*PASSAGE PROVIDED*.
::::::::

Issue defining an Antlr XYZ File grammar that can consume a '\n' terminated string non greedly - antlr

I just started using Antlr4. As initial project I tasked myself with writing a Grammar for XYZ files since they are relatively simple.
At the moment it works great if there are no comments in the file.
So far this has been my progress:
grammar XYZFile;
options {
accessLevel = '';
}
molecule : nAtomsLine commentLine atom ;
nAtomsLine : nAtom NEWLINE ;
nAtom : N_ATOMS ;
atom : ( atom3d | atom2d ) NEWLINE? (atom | EOF )? ;
atom3d : symbol xCoord yCoord zCoord ;
atom2d : symbol xCoord yCoord ;
xCoord : FLOAT ;
yCoord : FLOAT ;
zCoord : FLOAT ;
symbol : SYMBOLSTR ;
commentLine : comment NEWLINE ;
comment : COMMENT? ;
NEWLINE : '\r'? '\n' ;
SYMBOLSTR : 'A' ( 'c' | 'g' | 'l' | 'm' | 'r' | 's' | 't' | 'u' )

::::::::

*WHAT IS NEEDED*. In the post about an Antlr grammar for XYZ files, under what condition does the grammar currently work great?

*DATA SHOWN*.
::::::::

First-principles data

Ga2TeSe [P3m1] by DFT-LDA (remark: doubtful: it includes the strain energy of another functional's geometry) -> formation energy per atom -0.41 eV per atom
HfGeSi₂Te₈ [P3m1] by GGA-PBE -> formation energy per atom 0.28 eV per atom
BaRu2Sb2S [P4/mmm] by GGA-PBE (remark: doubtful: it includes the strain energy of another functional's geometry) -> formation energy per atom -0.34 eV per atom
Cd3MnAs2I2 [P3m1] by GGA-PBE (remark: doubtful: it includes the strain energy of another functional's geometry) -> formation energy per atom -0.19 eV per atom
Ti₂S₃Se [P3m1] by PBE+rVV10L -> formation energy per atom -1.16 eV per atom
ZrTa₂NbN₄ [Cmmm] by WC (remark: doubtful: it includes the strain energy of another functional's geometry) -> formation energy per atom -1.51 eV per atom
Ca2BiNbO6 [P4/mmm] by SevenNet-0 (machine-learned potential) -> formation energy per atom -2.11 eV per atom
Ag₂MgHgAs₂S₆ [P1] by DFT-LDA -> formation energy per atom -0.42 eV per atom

::::::::

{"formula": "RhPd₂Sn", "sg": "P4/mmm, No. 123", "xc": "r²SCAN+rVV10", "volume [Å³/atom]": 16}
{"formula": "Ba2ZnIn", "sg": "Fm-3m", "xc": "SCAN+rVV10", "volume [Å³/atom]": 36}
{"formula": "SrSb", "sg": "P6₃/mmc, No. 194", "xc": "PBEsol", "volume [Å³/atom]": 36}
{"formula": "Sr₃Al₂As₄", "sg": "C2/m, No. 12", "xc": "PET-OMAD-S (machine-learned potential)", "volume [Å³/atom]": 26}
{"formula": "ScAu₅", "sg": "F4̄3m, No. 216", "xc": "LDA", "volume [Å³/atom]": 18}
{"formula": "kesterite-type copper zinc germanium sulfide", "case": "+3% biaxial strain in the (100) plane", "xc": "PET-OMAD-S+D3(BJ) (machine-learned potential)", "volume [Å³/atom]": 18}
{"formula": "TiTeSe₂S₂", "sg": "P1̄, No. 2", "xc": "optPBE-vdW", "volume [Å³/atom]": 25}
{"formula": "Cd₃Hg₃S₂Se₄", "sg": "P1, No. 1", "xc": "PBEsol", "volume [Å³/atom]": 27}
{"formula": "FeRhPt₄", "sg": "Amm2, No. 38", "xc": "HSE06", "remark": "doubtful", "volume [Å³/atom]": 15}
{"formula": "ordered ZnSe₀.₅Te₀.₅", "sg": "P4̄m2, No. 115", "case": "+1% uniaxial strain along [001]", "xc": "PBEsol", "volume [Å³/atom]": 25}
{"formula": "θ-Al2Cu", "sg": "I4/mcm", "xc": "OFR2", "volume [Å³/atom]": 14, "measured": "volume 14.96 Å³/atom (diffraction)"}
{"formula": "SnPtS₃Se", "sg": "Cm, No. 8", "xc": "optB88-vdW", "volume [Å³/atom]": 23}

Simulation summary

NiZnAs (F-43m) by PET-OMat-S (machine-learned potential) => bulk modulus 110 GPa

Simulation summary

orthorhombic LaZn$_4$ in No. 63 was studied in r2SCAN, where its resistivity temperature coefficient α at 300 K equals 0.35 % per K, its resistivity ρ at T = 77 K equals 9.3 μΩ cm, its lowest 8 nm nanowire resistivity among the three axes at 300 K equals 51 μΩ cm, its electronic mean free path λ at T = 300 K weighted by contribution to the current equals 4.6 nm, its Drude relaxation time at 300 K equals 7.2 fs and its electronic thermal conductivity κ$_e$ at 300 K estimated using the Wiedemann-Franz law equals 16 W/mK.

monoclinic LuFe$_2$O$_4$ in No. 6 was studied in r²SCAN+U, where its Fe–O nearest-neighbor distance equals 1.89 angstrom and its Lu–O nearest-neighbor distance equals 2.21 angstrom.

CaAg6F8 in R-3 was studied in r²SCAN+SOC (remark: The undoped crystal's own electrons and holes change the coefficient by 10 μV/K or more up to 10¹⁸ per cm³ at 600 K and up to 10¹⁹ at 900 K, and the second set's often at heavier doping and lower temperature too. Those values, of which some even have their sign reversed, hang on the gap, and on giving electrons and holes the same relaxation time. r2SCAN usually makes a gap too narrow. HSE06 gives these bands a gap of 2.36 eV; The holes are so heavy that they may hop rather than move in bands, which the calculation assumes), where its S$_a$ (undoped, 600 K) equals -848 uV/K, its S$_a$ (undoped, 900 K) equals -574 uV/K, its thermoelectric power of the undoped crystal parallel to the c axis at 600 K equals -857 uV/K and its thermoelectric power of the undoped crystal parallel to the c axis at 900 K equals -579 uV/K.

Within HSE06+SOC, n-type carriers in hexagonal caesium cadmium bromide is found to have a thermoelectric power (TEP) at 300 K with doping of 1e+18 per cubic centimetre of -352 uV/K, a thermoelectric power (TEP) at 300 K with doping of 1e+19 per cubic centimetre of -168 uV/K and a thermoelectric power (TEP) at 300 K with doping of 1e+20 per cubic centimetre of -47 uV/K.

::::::::

*ANSWER SECTION*. When there are no comments in the file.